What I remember is that libssearch (or whatever that thing Harald was
looking at) did it differently (callback invoked and it return a code
which said to continue or not).
Same for my infrastructure with the difference that libqsearch uses
a single input buffer so no chance for non-linear data.
hm, i don't understand quite well, i bet that libqsearch was already
fragment-aware. Anyway the main difference is that libqsearch wasn't
designed to be used in user space so, for example, it needed a complete
rework to reduce dynamic memory allocations.
Also the design should (I think you do already, just double checking) -
should be wary of optimizing for a specific algorithmn; i see you have
KMP but not Boyer-Moore for example and i am not sure what the
repurcassions of above approach are etc etc.
This is a weakness of the current implementation, it could be
addresses via the other method that I proposed.

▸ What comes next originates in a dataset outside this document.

First-principles data

AlGaN2 (R3m) (uniaxial [1-100] strain of +0.5%) was studied in mBJ, where its theoretical energy gap equals 3.71 eV.

wurtzite ZnS (P6_3mc) ((0001)-plane biaxial strain: +2%) was studied in DFT (PBEsol), where its out-of-plane strain ε⊥ for the (0001) orientation equals -1.223 %.

Hf2CO (R3m) was studied in SevenNet-0 (machine-learned potential) (remark: doubtful: it relaxed to a cell whose proportions differ from the given one's by over 8%; without LO-TO splitting), where its highest Γ-point phonon frequency equals 514 cm^-1.

Within DFT (PBEsol), GaLi (Fd-3m) ((001)-plane biaxial strain: -3%) is found to have a c-axis Drude plasma frequency of 3.698 eV, a ρ0λ averaged over transport directions of 32.23 10⁻¹⁶ Ω m², a ρλ along the c-axis of 24.74 10⁻¹⁶ Ω m², an E_strained − E_unstrained of 6.330 meV atom⁻¹, an average in-plane normal stress (+ tensile, − compressive) of -2.588 GPa and an avg. Fermi velocity vF of 5.976 10⁵ m/s.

The current patch
doesn't allow for random access over fragment borders which means
that Boyer-Moore would require a temporary buffer with a size of
the pattern length in order to do random access over multiple
fragments. However, I haven't seen any infrastructure yet that can
handle non-linear data with bm wihout a complete prefetch in the
beginning though. You could still implement a bm by either using a
naive search at the borders or simply define the limitation that you
can only look at the first fragment so you'd have to linearize.

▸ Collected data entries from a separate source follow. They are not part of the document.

Formula  Symmetry  Case  Functional  Remark  Result
Ba4 O10 Zr3  #139  P_{O} (site 3 of 4), on 1 of 20 sublattice sites  DFT-r2SCAN  doubtful  net spin moment of the cell 0.333 μB; largest spin moment on one atom 0.201 μB
Bi4Sb2S2Te7  P1  -  vdW-DF-cx  -  calculated widest gap near the Fermi level 0.242 eV; calculated gap between filled and empty levels 0.242 eV
CoNiAs  Pnma  -  DFT-HSE06  doubtful: it includes the strain energy of another functional's geometry  formation energy -0.10 eV per atom
Fe1 La2 Li1 O6  #148  S_{O}, dopant: S, 8.33%  DFT-r2SCAN  not the ground state  net spin moment of the cell 6 μB; largest spin moment on one atom 2.476 μB
FePd3  I4/mmm  (100) surface, 5.8 Å film  BLYP  -  density of states within about 0.2 eV of the Fermi level 0.973 states/eV per atom; spin polarisation near the Fermi level -58.01 %; largest spin moment on one atom 3.403 μB
Ca1 Cu2 Sr2  #127  V_{Cu}^0, 30-atom simulation cell, with respect to the elemental phases  r2SCAN+D3(BJ)-ATM  -  formation energy 0.33 eV
Ge1 Lu2 O7 Si1  #8  Sn_{Si}, on 1 of 4 sublattice sites  DFT-HSE06  -  calculated widest gap near the Fermi level 5.684 eV; calculated gap between filled and empty levels 5.684 eV
L12 VPd3  -  Ag_{V}, on 1 of 8 sublattice sites  DFT-HSE06  doubtful  net spin moment of the cell 12.99 μB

For small pattern and long packets, such pattern searching on the
fragment borders doesn't really hurt the performance. Anyway the matter
of having several algorithms will let users choose that one that suits
better their needs.
boyer-moore (BM) and other variants are definitely a must to have. I'm
still reading some papers about string matching and practical
applications (p2p traffic recognition based on string matching, ids, etc
etc) and the most interesting practical results come always from the use
of BM friends.
I think the best approach would be to first linearize then search.

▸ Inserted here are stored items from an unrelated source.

Simulation summary

compound	space group	theory	remark	result
CdO (cadmium monoxide)	Fm3̄m, No. 225	HSE06 with spin–orbit coupling	-	n_i(600 K) 1.5e+16 cm⁻³; n_i(900 K) 5e+17 cm⁻³
Ba2HfZrS6	Fm-3m	r2SCAN with spin–orbit coupling	The undoped crystal's own electrons and holes change the coefficient by 10 μV/K or more up to 10¹⁹ per cm³ at 900 K, and the second set's often at heavier doping and lower temperature too. Those values, of which some even have their sign reversed, hang on the gap, and on giving electrons and holes the same relaxation time. r2SCAN usually makes a gap too narrow. HSE06 gives these bands a gap of 1.25 eV	n_i(600 K) 4e+16 cm⁻³; n_i(900 K) 1.2e+18 cm⁻³
LaOS	Cmce, No. 64	r2SCAN with spin–orbit coupling	-	n_i(900 K) 4.4e+15 cm⁻³
InAsS3	Cmc21	r2SCAN with spin–orbit coupling	The undoped crystal's own electrons and holes change the coefficient by 10 μV/K or more up to 10¹⁸ per cm³ at 900 K, and the second set's often at heavier doping and lower temperature too. Those values hang on the gap, and on giving electrons and holes the same relaxation time. r2SCAN usually makes a gap too narrow. HSE06 gives these bands a gap of 1.48 eV	n_i(600 K) 1.9e+15 cm⁻³; n_i(900 K) 1.4e+17 cm⁻³
cotunnite-type thorium disulphide	-	r2SCAN with spin–orbit coupling	-	n_i(900 K) 2e+16 cm⁻³
pyrargyrite (silver orthothioantimonite)	-	HSE06 with spin–orbit coupling	-	n_i(900 K) 8.1e+15 cm⁻³
zinc blende indium monophosphide	-	r2SCAN with spin–orbit coupling	-	n_i(600 K) 4.3e+14 cm⁻³; n_i(900 K) 2.7e+16 cm⁻³
ZnSiAsP	I212121	HSE06 with spin–orbit coupling	-	n_i(900 K) 1.1e+15 cm⁻³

This is what I'm trying to avoid. ;->
sure, agree with Thomas.
Netfilter used to follow this approach in early 2.6 kernels and Patrick
McHardy demostrated with some oprofile stuff that skb_copy_bits
decreased performance.
I'm not familiar with those problems jamal has mentioned though, could
they really affect the string matching infrastructure in some way? I
truly prefer avoiding linearizing skb's.
The only other comment i have is on the patch you called naive regexp;
I think you should probably call it something else instead of regexp
since you invented it.
I was never good at names, any suggestions?
nor me, i'd propose flamenco-dancing-regexp ;->.
--
Pablo
|